## Problems and tasks
1. Using the text on the gender pay gap, answer these questions briefly.
(a) Which organization published the study with the 82-cent headline result?
(b) From which source did the data for Biggs's further controlling factors come?
(c) To around what percentage does the pay gap for young college grads drop once all of his controls are included?
2. Decide whether each statement below agrees with the text on the gender pay gap. Reply yes or no, and quote the words of the text that settle it.
(a) After the AAUW researchers controlled their data, the figure for female graduates became roughly 93 cents on the dollar.
(b) The recent college graduates Biggs looked at included people employed for only part of the year.
(c) Biggs noted a tendency of women to bargain over pay more aggressively than men.

Andrew Biggs has an interesting article called “The Gender Pay Gap Is a Media Myth” at the American Enterprise Institute, in which he explores a recent study of said pay gap, and finds its dimensions change rather dramatically as the raw data from the study is “controlled” in various ways.

The study, published last week by the American Association of University Women, offered an initial “headline” result that “new female college grads are paid only 82 cents for each dollar of male earnings.”  Naturally, this headline was reported far and wide.

But even the AAUW researchers knew their headline factoid wasn’t really true.  They did the necessary diligence and controlled the data for such factors as the major fields of study chosen by the graduates – some of which pay much better than others – and the greater number of hours male graduates were generally willing to work.  With these considerations duly accounted for, the number changed to roughly 93 cents on the dollar for female graduates.  Biggs gives the AAUW “credit” for performing these calculations, although it’s curious that this much more comprehensive calculation wasn’t the “headline” conclusion of the study.  (Of course, the reason is fairly obvious: a 7-cent “gender pay gap” isn’t much of a headline.)

Biggs then decided to introduce some further controlling factors, working from Census Bureau data.  He stuck with recent college graduates who remained employed during the entire year, from 2009 to 2010, and “controlled for age, race, Hispanic and immigrant status, detailed geographic location, weekly work hours, college major and occupation.”  He took special care to control for “compensating wage differentials,” which is another way of saying that “dangerous or unpleasant jobs may pay more, while jobs offering flexible hours or more generous benefits might pay less.”  Men and women tend to apply for these “lucrative but lousy” jobs and “awesome jobs that don’t pay as much” in different proportions.

“Including all these controls, the gender pay gap for young college grads drops to around 1 percent,” Biggs concluded.  (Emphasis mine.)  He went on to note that some of this 1 percent gap might be accounted for by the “well known” tendency of women to “negotiate over pay less aggressively than men.”

It’s hard to infer widespread gender discrimination, which can only be addressed by far-reaching legislation, from such a narrow “pay gap.”  Fortunately for the Left, the media is willing to work very hard to make that inference.  Many of the controls Biggs applied to his data are simple common-sense observations to the average working man and woman, but with enough political marketing, many of them can be persuaded to set common sense aside.

## Excerpted records
Mo 2.661 7.988 11.955
Mo -0.903 10.504 12.014
Mo 4.693 10.509 11.998
O 1.34 0.928 13.136
O 6.94 0.927 13.132
O 0.407 3.562 13.132
O 5.998 3.563 13.137
O -0.528 6.194 13.125
O 5.066 6.204 13.139
O -1.46 8.832 13.129
O 4.149 8.848 13.13
H 6.29 10.139 15.187
H 3.731 10.487 15.271
Cl 1.734 7.529 15.433
H 4.748 8.204 15.716
Cl 4.277 0.116 15.753
C 6.242 9.7 16.19
H 7.057 8.978 16.277
C 3.707 10.031 16.265
C 4.875 9.025 16.427
Si 1.987 9.329 16.48
H 6.42 10.502 16.91
H 7.526 0.306 16.99
H 4.854 8.585 17.429
Cl 1.555 8.93 18.47

A slab (C3Cl3H7Mo64O8Si), relaxed in rev-vdW-DF2 with the first 32 atoms held:
86
Lattice="10.9054 0 0 -3.6351 10.2817 0 0 0 29.0377" pbc="T T F"
Mo 0.909 1.286 5.007
Mo 3.635 1.286 5.007
Mo 6.361 1.286 5.007
Mo 9.088 1.286 5.007
Mo 0 3.856 5.007
Mo 2.727 3.856 5.007
Mo 5.453 3.856 5.007
Mo 8.179 3.856 5.007
Mo -0.909 6.426 5.007
Mo 1.817 6.426 5.007
Mo 4.544 6.426 5.007
Mo 7.27 6.426 5.007
Mo -1.817 8.997 5.007
Mo 0.909 8.997 5.007
Mo 3.635 8.997 5.007
Mo 6.361 8.997 5.007
Mo 0 0 7.232
Mo 2.727 0 7.232
Mo 5.453 0 7.232
Mo 8.179 0 7.232
Mo -0.909 2.57 7.232
Mo 1.817 2.57 7.232
Mo 4.544 2.57 7.232
Mo 7.27 2.57 7.232
Mo -1.817 5.141 7.232
Mo 0.909 5.141 7.232
Mo 3.635 5.141 7.232
Mo 6.361 5.141 7.232
Mo -2.727 7.711 7.232
Mo 0 7.711 7.232
Mo 2.727 7.711 7.232
Mo 5.453 7.711 7.232
Mo 3.621 1.302 9.432
Mo 2.706 3.867 9.409
Mo 1.802 6.442 9.43
Mo 0.888 9.017 9.437
Mo 6.346 9.01 9.434
Mo 0.903 1.291 9.492
Mo 6.359 1.299 9.502
Mo 9.07 1.311 9.452
Mo -0.014 3.869 9.495
Mo 5.448 3.852 9.479
Mo 8.149 3.876 9.464
Mo -0.926 6.439 9.519
Mo 4.546 6.427 9.485
Mo 7.268 6.44 9.474
Mo -1.819 9.011 9.49
Mo 3.627 9.009 9.491
Mo 10.8 0.042 11.648
Mo 5.34 0.08 11.643
Mo 4.401 2.683 11.591
Mo 3.531 5.217 11.618
Mo 2.595 7.81 11.634
Mo 1.846 2.526 11.689
Mo 7.266 2.556 11.728
Mo 9.872 2.702 11.664
Mo 0.945 5.109 11.67
Mo 9.032 5.154 11.721
Mo 0.012 7.677 11.693
Mo 5.411 7.715 11.674
Mo 8.026 7.821 11.698
Mo -0.902 10.238 11.691
Mo 4.555 10.277 11.704
Mo 6.341 5.141 11.753
O 1.295 0.901 12.82
O 6.766 0.913 12.835
O 0.456 3.469 12.832
O -0.374 6.048 12.85
O 4.897 6.102 12.826
O 4.026 8.652 12.827
O -1.355 8.647 12.851
O 5.846 3.41 13.131
Cl 7.784 6.082 13.659
H 3.1 4.569 14.126
Si 5.65 3.231 14.79
Cl 4.536 1.515 15.086
H 3.136 6.91 15.065
C 3.256 4.742 15.214
H 5.266 5.586 15.208
H 1.564 6.108 15.33
C 4.755 4.669 15.548
Cl 7.526 2.967 15.581
C 2.633 6.082 15.591
H 2.722 3.912 15.705
H 4.902 4.611 16.641
H 2.724 6.268 16.672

## Answers to this exercise
1.
(a) The American Association of University Women
(b) The Census Bureau
(c) Around 1 percent

2.
(a) Yes: "the number changed to roughly 93 cents on the dollar for female graduates"
(b) No: "recent college graduates who remained employed during the entire year"
(c) No: "negotiate over pay less aggressively than men"